26 March 2018 – New York, US

by Victor Rud – Board member of the Ukrainian American Bar Association and Chairman of its Committee on Foreign Affairs

 

Why are we so unceasingly apoplectic? Putin follows in the footsteps of the “efficient manager”, and poisons Sergei Skrypal and his daughter, having probably also earlier dispatched his wife and son. .  .   and others, on both sides of the pond.  Nothing novel here. Stalin wasn’t coy: “We shall annihilate every one of these enemies . . . We shall annihilate him and his relatives, his family.  Anyone who in deed or in thought, yes, in thought, attacks the unity of the socialist state will be mercilessly crushed by us.  We shall exterminate all enemies to the very last man, and also their families and relatives!” It’s a vertiginous multiplier.  Kill all the family members and friends and acquaintances. And along the way, don’t forget a dozen or so others. Just in case.

And then there’s this.

“It is particularly important to introduce geopolitical disorder into America’s internal activity, and to promote all kinds of separatist and ethnic, social and racial conflicts, actively supporting all opposition movements – extremist, racist, and sectarian groups, thereby disrupting internal political processes in the U.S. It would also make sense simultaneously to support isolationist tendencies in American politics….”
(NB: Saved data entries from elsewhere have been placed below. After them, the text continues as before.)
DFT results

r2SCAN-D4/SMD//B3LYP-D4 predicts that acid hydrolysis of the Si–N bond in the silicon nitride cluster model Si(OH)3-N(SiH3)2 by H3O⁺ in aqueous solution (associative attack at 1 molar etchant, with 3 more water molecules included explicitly) (remark: this method missed its lab check) has a Gibbs free energy of the reactant complex relative to the separated reactants at 25 °C of 24.0 kJ mol⁻¹, a G(TS1) − G(separated reactants) for Si–O formation at 25 °C of 71.9 kJ mol⁻¹, a G(adduct intermediate) − G(separated reactants) at 25 °C of 54.6 kJ mol⁻¹, a relative Gibbs energy of TS2 (Si-N cleavage and H transfer, 25 °C, separated reactants = 0) of 56.2 kJ mol⁻¹ and a ΔG of the product complex vs. separated reactants (25 °C) of 0.6 kJ mol⁻¹.

DLPNO-CCSD(T)/CBS//B3LYP-D4 plus ωB97M-V/SMD solvation predicts that the reaction of H3O⁺(aq) with the low-k SiOCH model cluster SiF3-CH3 that hydrolyzes the Si–C bond (associative attack at 1 molar etchant, with 2 more water molecules included explicitly) (remark: this method missed its lab check; probably too high, as the hydronium must stay beside the bond) has a Gibbs free energy of the reactant complex relative to the separated reactants at 25 °C of 38.2 kJ mol⁻¹, a G(adduct intermediate) − G(separated reactants) at 25 °C of 71.0 kJ mol⁻¹, a Gibbs energy of the second transition state relative to the separated reactants (Si-O forms, Si-C breaks and 2 H transfers, 25 °C) of 198.8 kJ/mol and a ΔG of the product complex vs. separated reactants (25 °C) of -25.3 kJ mol⁻¹.

ωB97M-V/C-PCM//B3LYP-D4 gives acid hydrolysis of the Si–N bond in the silicon nitride cluster model Si(OH)3-NHSiH3 by H3O⁺ in aqueous solution (associative attack at 1 molar etchant, with 3 more water molecules included explicitly) (remark: this method missed its lab check) a Gibbs free energy of the reactant complex relative to the separated reactants at 25 °C of 19.4 kJ mol⁻¹, a G(TS1) − G(separated reactants) for Si–O formation at 25 °C of 25.1 kJ mol⁻¹, a Gibbs free energy of the first intermediate (adduct) relative to the separated reactants at 25 °C of 19.1 kJ mol⁻¹, a second-intermediate free energy referenced to the free reactants (adduct, 25 °C) of 37.1 kJ mol⁻¹, a free energy of the third transition state (Si-N bond breaking) with respect to the isolated reactants at 25 °C of 43.0 kJ mol⁻¹ and a ΔG of the product complex vs. separated reactants (25 °C) of -37.1 kJ mol⁻¹.

ωB97M-V/C-PCM//B3LYP-D4 gives the aqueous oxidation of the Si-Si bond of SiH2-Si on an edge of a ten-atom cage cut from silicon and capped with H, as on a (100) face (a cluster model of silicon) by peracetic acid (microsolvated by 3 additional waters, 1 mol/L etchant, concerted oxidation) (remark: this method missed its lab check) a Gibbs free energy of the reactant complex relative to the separated reactants at 25 °C of 34.4 kJ mol⁻¹, a Gibbs energy of the transition state relative to the separated reactants (2 Si-O bonds form, Si-Si breaks, O-O breaks and H transfer, 25 °C) of 138.9 kJ/mol and a ΔG of the product complex vs. separated reactants (25 °C) of -438.4 kJ mol⁻¹.

PBE0-D3(BJ)/SMD//B3LYP-D4 gives the aqueous cleavage of the Si-H bond of Si-H at a corner of a ten-atom cage cut from silicon and capped with H, as on a (111) face (a cluster model of silicon) by F⁻ (associative attack at 1 molar etchant, with 3 more water molecules included explicitly) (remark: this method missed its lab check) a Gibbs free energy of the reactant complex relative to the separated reactants at 25 °C of 32.1 kJ mol⁻¹, a G(TS1) − G(separated reactants) for Si–F formation at 25 °C of 64.1 kJ mol⁻¹, a Gibbs free energy of the first intermediate (adduct) relative to the separated reactants at 25 °C of 57.8 kJ mol⁻¹, a ΔG of TS2 vs. separated reactants (Si–H cleavage, 25 °C) of 135.9 kJ mol⁻¹, a Gibbs free energy change at 25 °C from the separated reactants to the second intermediate, with the bond broken and a new group bonded to the central atom of 136.4 kJ mol⁻¹ and a Gibbs energy ΔG of transition state 3 (involving 2 hydrogen transfers) at 25 °C referenced to the reactants at infinite separation of 139.3 kJ mol⁻¹.

LC-ωPBE-D3(BJ)/SMD//B3LYP-D4 predicts that the cleavage of the Sc–O bond by HCl in water for the Sc(OH)F(H2O)-OSc(OH)2(H2O) cluster model of Sc2O3 (route starting with metal binding of the new group, in 1 M pre-associated etchant with 3 extra explicit solvent waters) (remark: this method missed its lab check; includes the metal's uptake of water; the metal may hold too few waters; forms with a further bridge, which can be much lower, were left out) has a Gibbs free energy of the reactant complex relative to the separated reactants at 25 °C of -119.0 kJ mol⁻¹, a ΔG of the first intermediate (bond unbroken, new non-aqua ligand on the metal) vs. separated reactants at 25 °C of -106.2 kJ mol⁻¹, a Gibbs free energy of TS2 (2 H transfers) relative to the separated reactants at 25 °C of -65.9 kJ mol⁻¹, a G_rel of intermediate 2 after coordination of a new non-water ligand to the metal and before bond cleavage (25 °C, reference: separated reactants) of -71.0 kJ mol⁻¹, a free energy of the third transition state (Sc-O bond breaking) with respect to the isolated reactants at 25 °C of -65.7 kJ mol⁻¹ and a ΔG of the product complex vs. separated reactants (25 °C) of -99.3 kJ mol⁻¹.
Calculated properties

RbReO4 [I41/a], +3% biaxial strain in the (100) plane, other dimensions held / r2SCAN / mean distance to the nearest neighbour 1.940 Å / shortest distance from Rb to its first shell of neighbours 2.980 Å / longest distance from Rb to its first shell of neighbours 3.074 Å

{"formula": "Lu4Te3S3", "sg": "Pm", "xc": "LDA", "remark": "doubtful: it includes the strain energy of another functional's geometry", "formation energy referenced to the P21/m phases of Lu2Te3 and Lu2S3 [meV per atom]": 27.45}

At the r2SCAN+rVV10 level, the etch step *AlF + HF(g) → *AlF-F + H (on 1 N) (HF splitting its H-F bond) on AlN(0001), with three F for every four top Al atoms (initial-state bond distances from one N at the site to Al: 1.91, 1.91, 1.91 and 1.91 Å, surface cell of 1.00 nm²) (remark: the polar slab has an unscreened field) shows a shift in the cell's outward dipole moment in the adsorbed-product state, referenced to the surface before the step of 0.06 e Å. At the r2SCAN+rVV10 level, the etch step (*O)3SiCl + HF(g) → (*O)2SiClF + *OH (HF breaking the Si-O back bond) on α-cristobalite SiO2(101) at a single-silanol coverage of 4.9 groups/nm² (1.63 nm² slab model) shows a shift in the cell's outward dipole moment in the adsorbed-product state, referenced to the surface before the step of 0.12 e Å. According to r2SCAN+rVV10, the etch step (*N)2(*NH)SiF + H2O(g) → (*N)2SiF(OH)···*NH2 (H2O adding across the Si-N back bond (to *NH); biaxially strained by +2%) on β-Si3N4(0001) with 6.0 NH2 and 6.0 NH per nm² (1.56 nm² cell) has a shift in the cell's outward dipole moment in the adsorbed-product state, referenced to the surface before the step of 0.07 e Å. According to r2SCAN+rVV10, a neutral Ga atom on Al's site in H-covered AlN(0001) (H on three top atoms in four, 1.00 nm² cell) has a change in the cell's outward dipole (with Ga in the top atomic layer (a covered site), from the slab with Ga in the fifth atomic layer) of 0.08 e Å, a change in the cell's outward dipole (with Ga in the top atomic layer (a threefold site), from the slab with Ga in the fifth atomic layer) of 0.01 e Å and a change in the cell's outward dipole (with Ga in the third atomic layer, from the slab with Ga in the fifth atomic layer) of 0.03 e Å. At the r2SCAN+rVV10 level, the reaction GaCH3(g) + H* → GaH(CH3)* (insertion in a surface bond) at a surface Si atom on H/Si(001)-(2×1) surface (lateral cell size 2.36 nm²) shows a change in the supercell dipole moment along the outward surface normal from the pre-reaction surface to the TS of 0.23 e Å, a net charge on the reacting Si atom from Hirshfeld population analysis of the transition state of 0.01 e, a net charge on the reacting H atom from Hirshfeld population analysis of the transition state of -0.11 e, a net charge on the reacting Ga atom from Hirshfeld population analysis of the transition state of 0.26 e and a change in the cell's outward dipole (with the products adsorbed, from the surface before the step) of 0.11 e Å. At the r2SCAN+rVV10 level, the reaction GaH(g) → GaH* (adsorption of a growth species) on clean GaN(11-20) slab (lateral cell size 1.14 nm²) shows a change in the cell's outward dipole (with the molecule adsorbed, from the slab before adsorption) of 0.15 e Å. According to r2SCAN+rVV10, the reaction GaCH3(g) → GaCH3* (adsorption of a growth species) on clean Si(001)-2×1, with its top layer of Ge (lateral cell size 2.36 nm²) has a change in the cell's outward dipole (with the molecule adsorbed, from the slab before adsorption) of 0.21 e Å. At the r2SCAN+rVV10 level, a neutral Sb atom on Si's site in H/Si(110) (lateral cell size 1.25 nm²) shows a change in the cell's outward dipole (with Sb in the top atomic layer, from the slab with Sb in the sixth atomic layer) of 0.49 e Å, a change in the cell's outward dipole (with Sb in the second atomic layer, from the slab with Sb in the sixth atomic layer) of 0.38 e Å, a change in the cell's outward dipole (with Sb in the third atomic layer, from the slab with Sb in the sixth atomic layer) of 0.25 e Å, a change in the cell's outward dipole (with Sb in the fourth atomic layer, from the slab with Sb in the sixth atomic layer) of 0.15 e Å and a change in the cell's outward dipole (with Sb in the top atomic layer, without that site's H, from the slab with Sb in the sixth atomic layer) of 0.06 e Å. According to r2SCAN+rVV10, the etch step (*Ge)GeF3 + H2O(g) → *GeH + GeF3(OH)(g) (H2O breaking the last Ge-Ge back bond; once the site has reacted with 2 HF) on H-terminated Ge(100)-(2×1) (one H per dimer atom) (1.28 nm² slab model) (remark: may include the relief of strain in an etched pit) has an outward surface dipole change per cell from before to after the step, with any gas-phase product removed of 0.38 e Å. According to r2SCAN+rVV10, the reaction H(g) + NH2* → NH* + H2(g) (abstraction by a radical) at a surface C atom on otherwise H-terminated 4H-SiC(000-1) (one C neighbour carrying H, 0.98 nm² slab cell) has an outward dipole moment change Δμ per cell after the reaction step, relative to the surface before it, excluding any gas-phase product of -0.18 e Å. According to r2SCAN+rVV10, a neutral Si atom on Al's site in clean AlN(11-20) slab (lateral cell size 1.07 nm²) (remark: includes a rearrangement of the surface; the reference has a trapped carrier, so it depends on that one's depth) has a change in the cell's outward dipole (with Si in the fourth atomic layer, from the slab with Si in the fifth atomic layer) of 0.19 e Å.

Russia should also work toward isolating Britain from Europe, introduce discord both within the EU and between the EU and US, and destabilize Turkey. Ukraine is to be extinguished, and Iran is to be a key player in a Russian-Islamic alliance against America. So wrote Russia’s ideologue, Aleksandr Dugin, in his Foundations of Geopolitics, co-authored with General Nikolai Klokotov of the General Staff Academy. That was 1997.

And we’re only now shedding our torpor?

It’s remarkable that a country held together with duct tape has so deftly body slammed the most powerful democracy onto the Richter scale. More than rhetorical fratricide chills our consciousness, as we ricochet between confusion and angst. Mental vivisection works.

It’s more remarkable, still, that the decibel level about Russian hacking paradoxically has been soporific.  Even with E Pluribus Unum on the ropes, it still has not occurred to us to ask why we never saw it coming. The New York Times  mocked Mitt Romney’s assertions in the 2012 presidential debate that Russia was America’s main geo-political foe as being “either a shocking lack of knowledge about international affairs or just craven politics. Either way, they are reckless and unworthy of a major presidential contender.”  Where is now our self-examination?

Putin’s swagger is not fed by some Promethean prepotency but by our psychological profile that invites dezinformatsia, kompromat, agitatsia, provokatsia and maskirovka. Shortly put, Moscow’s Weapon of Mass Destruction is our bridal white innocence. Endearing in a toddler, it’s deadly in the real world.

Since the dissolution of the USSR, Russia hasn’t been on our radar screen, other than as an errant blip when it invaded Ukraine in 2014, the very cause of that dissolution. That alone should have shaken us to our core. Russia used Ukraine as the fulcrum to roll the globe, shattering the post-war order. The Obama Administration walked away from assurances of Ukraine’s sovereignty, the very inducement for Ukraine having surrendered the world’s third largest nuclear arsenal. A year before invading Ukraine, Putin wrote in a New York Times Op-ed: “[I]f you cannot count on international law, then you must find other ways to ensure your security. Thus, a growing number of countries seek to acquire weapons of mass destruction. This is logical: if you have the bomb, no one will touch you.”)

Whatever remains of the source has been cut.